The Truly Portable CMoy Headphone Amplifier Page

 

  Truly Portable Cmoy Headphone amp
   
  Introduction  
   
  Although I already built a so-called "portable" headphone amplifier before, described here, I wanted to build a truly portable headphone amplifier that I (or more accurately, one of my sons) could carry in their pocket to improve the sound of their IPod or Zune. So, I designed the whole enchilada (power supply, amplifier circuit, switches, jacks, and 9V battery) to fit snugly in an Altoids box.  
   
  Like the other portable headphone amplifier, this one uses the famous CMoy design as described on the old headwize.com site that appears to be gone now.

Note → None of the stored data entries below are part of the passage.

DFT results

α-germanium, Pd_Ge; HSE06 hybrid DFT (remark: a further charge may be stable; a charge may not be stable; this method missed its lab check); lowest stable charge state: -2 e
H interstitial in amorphous Ga-Zn-O (Ga:Zn = 2:1), structure 3, 168 atoms per cell; r2SCAN + transition-state theory (remark: a learned potential made the glass; the activation energy is too high, to judge by measurements); log D (base 10, D in cm²/s) for the +1 charge state at 100 °C: -18.5; log D (base 10, D in cm²/s) for the +1 charge state at 200 °C: -14.9; log D (base 10, D in cm²/s) for the +1 charge state at 300 °C: -12.6; log D (base 10, D in cm²/s) for the +1 charge state at 400 °C: -11.0
the reaction MoOCl4* → MoCl4* + O* on Mo(111); rev-vdW-DF2 (remark: this method missed its lab check; it probably has a faster way to split; only an estimate, as no saddle converged; a reactant or product has no intact minimum); transition-state level on the energy profile, with the gas-phase reactant as zero: -6.18 eV
(101) surface of α-cristobalite SiO2 with a single-silanol density of 4.9 nm⁻², Hf atom (in C6H19HfInN3O2; bonded to O and 3 N) of the adsorbed product of the step In-O-H* + Hf(NMe2)4 → In-O-Hf(NMe2)3* + HNMe2 (earlier: InMe3 binds at O-H and loses Me as CH4, then H2O replaces the grafted group's Me with OH, releasing CH4 (twice)), areal coverage of 0.61 per square nanometer; HSE06 ΔSCF on r2SCAN+rVV10 geometries (remark: its lab check passed, but had no case like this; its calibration, in a metal, may not carry over; the product may have lower forms; less sure for a transition metal in a compound); Hf 4f7/2 XPS binding energy referred to the vacuum level of the surface before adsorption and calibrated to a single measured peak: 21.45 eV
Computed values

ωB97X-D3(BJ) gives gaseous CHF2O (name: difluoromethoxy radical) a zero-point energy of 0.647 eV, a lowest vibrational frequency in the harmonic approximation of 482 cm⁻¹ and a highest harmonic vibrational frequency of 2958 cm⁻¹.
ωB97X-D3(BJ) predicts that gaseous Si(O)H⁺ (singlet, rearranged, cation of: hydridooxosilicon) has a zero-point energy of 0.358 eV.
ωB97X-D3(BJ) predicts that gaseous SiMe2Ph⁻ (singlet, anion of: dimethyl(phenyl)silicon) has a zero-point energy of 4.449 eV.
ωB97X-D3(BJ) gives gaseous InMe(O2CH) (name: (formato)(methyl)indium) a zero-point energy of 1.595 eV.
ωB97X-D3(BJ) predicts that gaseous CF3C≡CH⁺ (doublet, cation of: 3,3,3-trifluoropropyne) has a zero-point energy of 0.883 eV, a lowest vibrational frequency in the harmonic approximation of 141 cm⁻¹ and a highest harmonic vibrational frequency of 3320 cm⁻¹.
ωB97X-D3(BJ) gives gaseous NbFCl3 (name: trichlorofluoroniobium) a zero-point energy of 0.158 eV, a lowest vibrational frequency in the harmonic approximation of 72 cm⁻¹ and a highest harmonic vibrational frequency of 704 cm⁻¹.
ωB97X-D3(BJ) predicts that gaseous Zr(MeCp)2Me (name: methylbis(methylcyclopentadienyl)zirconium) has a zero-point energy of 7.068 eV.
ωB97X-D3(BJ) gives gaseous PO(OMe)2 (name: dimethoxooxophosphorus) a zero-point energy of 2.462 eV.
ωB97X-D3(BJ) gives gaseous Ru(CO)5 (name: pentacarbonylruthenium) a zero-point energy of 1.132 eV.
ωB97X-D3(BJ) predicts that gaseous ZrCpMe⁻ (quartet, anion of: (cyclopentadienyl)(methyl)zirconium) (remark: a ground state's spin is unsure) has a zero-point energy of 3.118 eV.
ωB97X-D3(BJ) gives gaseous GeEt3⁺ (singlet, cation of: triethylgermanium) a zero-point energy of 5.355 eV.
ωB97X-D3(BJ) predicts that gaseous BF2Br⁻ (doublet, anion of: bromodifluoroborane) (remark: the ion is at best metastable) has a zero-point energy of 0.222 eV.
ωB97X-D3(BJ) predicts that gaseous SF (name: sulfur monofluoride) has a zero-point energy of 0.054 eV and a harmonic frequency of 870 cm⁻¹.
ωB97X-D3(BJ) gives gaseous MnF⁺ (sextet, cation of: manganese monofluoride) a zero-point energy of 0.046 eV and a harmonic frequency of 749 cm⁻¹.
ωB97X-D3(BJ) gives gaseous Ta(NtBu)(NEtMe)2⁻ (singlet, anion of: (tert-butylimido)bis(ethylmethylamido)tantalum) a zero-point energy of 9.404 eV.
ωB97X-D3(BJ) gives gaseous CClBr⁺ (doublet, cation of: bromochloromethylene) a zero-point energy of 0.133 eV.
ωB97X-D3(BJ) predicts that gaseous W(CO)4(PH3) (name: tetracarbonyl(phosphine)tungsten) has a zero-point energy of 1.669 eV.
ωB97X-D3(BJ) gives gaseous Sn(tBu)(NMe2) (name: (tert-butyl)(dimethylamido)tin) a zero-point energy of 5.533 eV.
ωB97X-D3(BJ) predicts that gaseous Sn(OH)(OiPr) (name: hydroxo(isopropoxo)tin) has a zero-point energy of 3.028 eV.
ωB97X-D3(BJ) predicts that gaseous SbPhCl2 (name: dichloro(phenyl)antimony) has a zero-point energy of 2.554 eV.
ωB97X-D3(BJ) predicts that gaseous As(iPr)Cl2 (name: dichloro(isopropyl)arsine) has a zero-point energy of 2.653 eV.
ωB97X-D3(BJ) predicts that gaseous TiCl(OH)⁻ (doublet, anion of: chloro(hydroxo)titanium) has a zero-point energy of 0.349 eV.
ωB97X-D3(BJ) gives gaseous BMeI2⁻ (doublet, anion of: diiodo(methyl)borane) a zero-point energy of 1.104 eV, a lowest vibrational frequency in the harmonic approximation of 98 cm⁻¹ and a highest harmonic vibrational frequency of 3098 cm⁻¹.
ωB97X-D3(BJ) predicts that gaseous Si(SiCl3)Cl2⁻ (singlet, anion of: dichloro(trichlorosilyl)silicon) has a zero-point energy of 0.251 eV, a lowest vibrational frequency in the harmonic approximation of 34 cm⁻¹ and a highest harmonic vibrational frequency of 578 cm⁻¹.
Simulation summary

TeAsI (space group P2_1/m), +2.4% biaxial strain in (100), no Poisson relaxation / GLLB-SC / electron effective mass: 0.30 electron masses
C16H4Br4N4 (space group P-1), +3.6% biaxial strain in the (100) plane / r2SCAN+D3(BJ) (remark: doubtful) / electron effective mass: 2.59 electron masses
beta-Lu2Si2O7, P = 4.5 GPa / r2SCAN+D3(BJ)-ATM / electron effective mass: 0.49 electron masses
Sc2Mg3O6 (space group R3m) / r2SCAN+rVV10 / electron effective mass: 0.78 electron masses
Ga2Zn3CdAg2S8 (space group P1), +3% [010] uniaxial strain / GGA-PBEsol / electron effective mass: 0.15 electron masses
SrInGaO4 (space group Imma) / GGA-PBEsol / electron effective mass: 0.28 electron masses
open-framework Si (Si24), uniaxial [001] strain of +1.6%, laterally clamped / GFN1-xTB (tight binding) (remark: doubtful: the result may have an error that comes from the set-up or the analysis) / electron effective mass: 0.41 electron masses; vs experimental value: unstrained Si (phase not stated): electron mass 0.19 m_e (lowest value of the anisotropic mass)
Hf2ZrBaO7 (space group C2) / mBJ (remark: doubtful) / electron effective mass: 1.94 electron masses
ZnCdMg2O4 (space group P3m1), +2.4% biaxial strain in (0001), no Poisson relaxation / GGA-PBEsol / electron effective mass: 0.23 electron masses
C2H6Hg (space group P2_1/c) / r2SCAN+D3(BJ) (remark: doubtful) / electron effective mass: 1.19 electron masses
UAg2F8 (space group I4/mmm) / HSE06 (remark: doubtful) / electron effective mass: 5.21 electron masses
C7H9NO2Se (space group P1), on the lattice of C7H9NO2S / rVV10 (remark: doubtful: the cell isn't fully relaxed) / electron effective mass: 1.25 electron masses
TiHgCu2S4 (space group I-42m), +1.5% [100] uniaxial strain / HSE06 / electron effective mass: 0.65 electron masses
SnMnLi2S4 (space group Pc) / r2SCAN+rVV10 / electron effective mass: 0.84 electron masses
LiCd2GaS4 (space group I-4), +3% biaxial strain in the (001) plane / GGA-PBEsol / electron effective mass: 0.20 electron masses
CdLi4N2 (space group C2/m), +2.4% biaxial strain in (0001), no Poisson relaxation / GGA-PBEsol (remark: doubtful) / electron effective mass: 0.62 electron masses
HfCs2F4Cl2 (space group C2/m) / r²SCAN / electron effective mass: 3.29 electron masses
PbSr2H8 (space group C2/m) / GGA-PBEsol / electron effective mass: 0.52 electron masses
CO2-I, P = 4 GPa / r2SCAN+D3(BJ) / electron effective mass: 0.78 electron masses
Li2ZnSi (space group F-43m) / r²SCAN / electron effective mass: 0.43 electron masses
C18H12N4 (space group P-1), P = 1 GPa / MVS / electron effective mass: 1.20 electron masses
NaScSe2 (space group P3m1), on the lattice of CuScSe2 / TASK (remark: doubtful) / electron effective mass: 1.24 electron masses
MoSe2 (space group P-6m2) / r2SCAN+D3(BJ) / electron effective mass: 0.68 electron masses; vs experimental value: MoSe2 (P63/mmc): electron mass 0.8 m_e (monolayer)
PbNiLuLi (space group F-43m) / HSE06 / electron effective mass: 0.46 electron masses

My goal for the project (besides cramming it in an Altoids box) was to make it as cheaply as possible using as many leftover parts as I could. I ended up paying only about $14 at Radio Shack for the input and headphone jacks, a mini toggle switch, the battery connector, and a 1 foot patch cord to go between the amplifier and the IPod. Everything else came from my spare parts collection.  
   
  You can see the inside of the amplifier in the photo below. The circuit board was made as small as possible, and it barely fit. I had to really bend the jack and switch terminals around to keep them from interfering with each other and the components on the board. I insulated the inside of the case with electricians tape (several layers) and the PCB just sits on the tape.  
   
  Truly Portable Cmoy Headphone amp, Inside
   
  Power Supply  
   
  The power supply is the standard CMoy power supply shown below, except that I eliminated the LED, and the resistor that went with it (R1). The schematic below is borrowed from the Headwize Website:  
   
  Headphone PS schematic
   
  The power supply is fed with a 9V battery, and it uses a very simple 4.7K resistor network (R2 and R3) as a rail splitter to produce a clean +/- 4.5 VDC, more or less. I didn't have two of the recommended 220uF capacitors on hand (C1 and C2), so I used six 100uF capacitors instead. I also added a 10uF electrolytic and a 100nF ceramic bypass capacitor from each rail to ground.  
   
  Headphone Amplifier Circuit  
   
  The amplifier also uses the standard CMoy design, with only a few modifications. For example, I did not use an input switch, just a 100K input resistor (R1). I used 47 ohms for the output resistor (R5), and I put the output resistor outside of the feedback loop, instead of inside like the schematic shows. I also used a 1uF film input capacitor (the blue boxes) instead of 100nF, so the low-pass filter created by the capicitor and a 100K resistor to ground (R2) now has a -3 dB value of about 3 Hz, instead of 15 Hz. I stuck with the 10K (R4) and 1K (R3) resistor pair, giving a gain of 11. The opamp is an OPA2134. Again, the schematic shown below is borrowed from the Headwize Website:  
   
  Portable headphone amp schematic
   
  Conclusion  
   
  How does it sound? Very good indeed; surprising for such a simple device. No hum, no buzz, no hiss; very quiet.  
   
  I enjoyed making this so much that I made a second one, in a red Altoids box, that my son used to listen to music on his computer.